◆ EXCERPTED PASSAGE
=== Begin Enclosure ===
I’ve just spent a month in Maker Mode. It’s been a powerful month and prompted a few posts like Have You Fallen Into The Busy Trap? which generated lots of feedback as well as deeper responses from posts like Do We All Work Too Much? And Do We Really Have a Choice? Amy and I are talking about this almost every day as we work on our book Startup Life: Surviving and Thriving in a Relationship With An Entrepreneur. The topic of how we work, what’s important, and what we get done is very much on my mind these days.

Email is a big part of this. Once a month I get an email from the Gmail Meter that tells me about my email behavior. Here’s June’s summary.


The daily average is 233 conversations, 411 received emails, and 140 sent emails. Remember that this includes weekends where the volume is much lower.

If you assume a 10 hour day (short for me), that’s 23 conversations an hour, 41 received emails an hour, and 14 sent emails an hour.

 

It’s easy to imagine that I could easily spent my entire life doing email.

Let’s look at the next batch of data – % traffic sent / received each day.

While the daily email pattern is relentless from Monday to Friday, you can see that I spend Saturday getting caught up or working on stuff that generates a bunch of sent emails but doesn’t have responses received until Monday. But the simple conclusion from this chart is that email is relentless.

Next up is Time Before Response.

Here you can see Maker Mode in action. When I’m on email, I respond almost immediately. When I’m writing, between 1 hour and a day pass – my guess is if this was a more granular chart, it’d center around four hours which is my maximum time period for real writing. Most people respond quickly to me, so if I respond quickly, I generate the endless back and forth of email. When this doesn’t necessarily show it, I know that when I slow down, there’s less email coming back my way.

Let’s finish up with Word Count.

If you’ve ever exchanged emails with me, you know that my answers are generally short. 35% are less than 10 words. 70% are less than 30 words. But look at what I’m getting back. 50% are more than 100 words. Fortunately, I read very quickly – much faster than most people can type.

Ok – that’s plenty of data to play around with. I have a simple goal of responding to all of my email so I find the patterns curious and the data super interesting. This month has been a different kind of month given Maker Mode, but when I look at the patterns I realize I’m still spending too much time “email is on and I’m responding mode.”

In contrast, I wrote for eight hours yesterday. I closed Chrome and didn’t have email up. I was on it for a few hours mid day when I did a few hours of calls and then again at night when Amy and I watched The Recruit. Other than that, I wrote.

This morning my brain was tired. I decided I wasn’t going to write until this afternoon. So I’ve spent the morning responding to email and writing this blog post. I’ll go offline (or off email) from 1pm – 5pm this afternoon and do the writing I planned to do today. I’ve got a Thursday deadline so I can imagine that I’ll fire things back up after dinner and write for a few more hours.

My goal in July is to shift my modality even further into Maker Mode. I’ve gotten comfortable with the four hour writing stretch and want to make sure I do at least one a day with two on the days that I can handle it. Like running, I have to vary my tempo for it to be sustainable. I’ll compare the July data to the June data when it comes in.

I realize this post was more for me than for you, but hopefully you got some interesting insights out of it if you hung in to the end.
=== End Enclosure ===
◆ TASK STATEMENT
Using the blog post on email habits and Maker Mode, answer these questions.
(a) Which service sends the writer a monthly email about their email behavior?
(b) What percentage of the writer's answers are less than 30 words?
(c) Between what hours does the writer plan to be off email in the afternoon?

◆ EXCERPTED RECORDS
=== Begin Enclosure ===
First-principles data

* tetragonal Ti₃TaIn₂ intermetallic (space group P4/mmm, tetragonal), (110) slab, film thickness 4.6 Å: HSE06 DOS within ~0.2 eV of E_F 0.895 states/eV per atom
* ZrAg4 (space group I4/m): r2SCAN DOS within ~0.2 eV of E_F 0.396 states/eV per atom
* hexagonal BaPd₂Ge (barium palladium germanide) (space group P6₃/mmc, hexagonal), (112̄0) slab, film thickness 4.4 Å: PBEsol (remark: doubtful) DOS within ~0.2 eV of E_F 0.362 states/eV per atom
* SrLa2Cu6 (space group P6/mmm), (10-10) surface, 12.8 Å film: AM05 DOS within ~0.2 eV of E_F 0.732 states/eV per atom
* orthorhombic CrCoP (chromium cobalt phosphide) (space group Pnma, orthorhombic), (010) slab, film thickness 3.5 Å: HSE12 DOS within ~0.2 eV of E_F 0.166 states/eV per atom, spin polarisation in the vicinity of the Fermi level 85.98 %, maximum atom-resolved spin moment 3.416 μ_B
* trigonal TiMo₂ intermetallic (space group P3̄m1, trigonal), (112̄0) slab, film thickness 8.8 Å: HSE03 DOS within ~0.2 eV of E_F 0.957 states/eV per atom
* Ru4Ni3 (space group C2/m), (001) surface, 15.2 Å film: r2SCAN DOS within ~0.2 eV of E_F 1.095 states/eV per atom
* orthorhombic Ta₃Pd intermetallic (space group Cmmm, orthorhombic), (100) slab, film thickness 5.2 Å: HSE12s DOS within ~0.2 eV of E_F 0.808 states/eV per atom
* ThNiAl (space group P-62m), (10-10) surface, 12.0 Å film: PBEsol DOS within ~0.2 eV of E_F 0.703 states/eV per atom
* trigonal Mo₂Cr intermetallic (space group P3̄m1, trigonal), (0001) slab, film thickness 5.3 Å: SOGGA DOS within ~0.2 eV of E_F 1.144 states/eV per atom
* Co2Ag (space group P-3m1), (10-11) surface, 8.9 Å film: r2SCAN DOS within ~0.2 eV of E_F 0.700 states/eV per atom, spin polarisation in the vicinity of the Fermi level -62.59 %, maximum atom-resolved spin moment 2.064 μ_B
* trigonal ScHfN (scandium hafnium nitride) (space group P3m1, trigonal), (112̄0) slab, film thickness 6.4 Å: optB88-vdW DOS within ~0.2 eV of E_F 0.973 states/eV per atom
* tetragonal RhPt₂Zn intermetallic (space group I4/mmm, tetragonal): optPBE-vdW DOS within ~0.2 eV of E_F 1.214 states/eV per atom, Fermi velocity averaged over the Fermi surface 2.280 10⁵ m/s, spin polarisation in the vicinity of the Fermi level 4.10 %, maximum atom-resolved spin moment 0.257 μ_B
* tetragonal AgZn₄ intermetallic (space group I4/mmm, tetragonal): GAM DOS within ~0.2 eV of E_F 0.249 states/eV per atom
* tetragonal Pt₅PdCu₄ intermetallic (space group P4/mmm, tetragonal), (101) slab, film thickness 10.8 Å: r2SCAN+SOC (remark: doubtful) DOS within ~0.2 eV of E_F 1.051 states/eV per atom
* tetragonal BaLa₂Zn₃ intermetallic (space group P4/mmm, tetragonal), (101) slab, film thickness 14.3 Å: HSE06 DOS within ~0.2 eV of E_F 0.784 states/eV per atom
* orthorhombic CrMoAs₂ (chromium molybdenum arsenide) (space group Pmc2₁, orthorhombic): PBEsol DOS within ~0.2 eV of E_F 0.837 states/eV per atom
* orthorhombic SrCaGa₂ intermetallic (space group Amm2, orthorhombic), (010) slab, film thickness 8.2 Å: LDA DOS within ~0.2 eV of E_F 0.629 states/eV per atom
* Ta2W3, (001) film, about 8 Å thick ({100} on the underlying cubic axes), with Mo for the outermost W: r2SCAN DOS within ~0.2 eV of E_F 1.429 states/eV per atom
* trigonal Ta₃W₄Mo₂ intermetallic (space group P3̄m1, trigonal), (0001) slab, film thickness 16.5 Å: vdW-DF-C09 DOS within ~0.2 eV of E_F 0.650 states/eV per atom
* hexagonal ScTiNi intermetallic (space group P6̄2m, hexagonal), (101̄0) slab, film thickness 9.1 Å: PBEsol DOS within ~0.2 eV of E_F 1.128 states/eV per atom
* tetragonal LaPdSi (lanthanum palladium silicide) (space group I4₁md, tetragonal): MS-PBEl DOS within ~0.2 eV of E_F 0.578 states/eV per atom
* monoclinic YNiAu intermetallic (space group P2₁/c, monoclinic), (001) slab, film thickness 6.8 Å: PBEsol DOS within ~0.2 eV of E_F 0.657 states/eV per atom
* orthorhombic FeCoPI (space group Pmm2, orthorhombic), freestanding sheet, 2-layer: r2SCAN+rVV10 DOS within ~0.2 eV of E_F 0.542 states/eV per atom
=== End Enclosure ===
◆ TASK OUTPUT
(a) The Gmail Meter
(b) 70%
(c) From 1pm to 5pm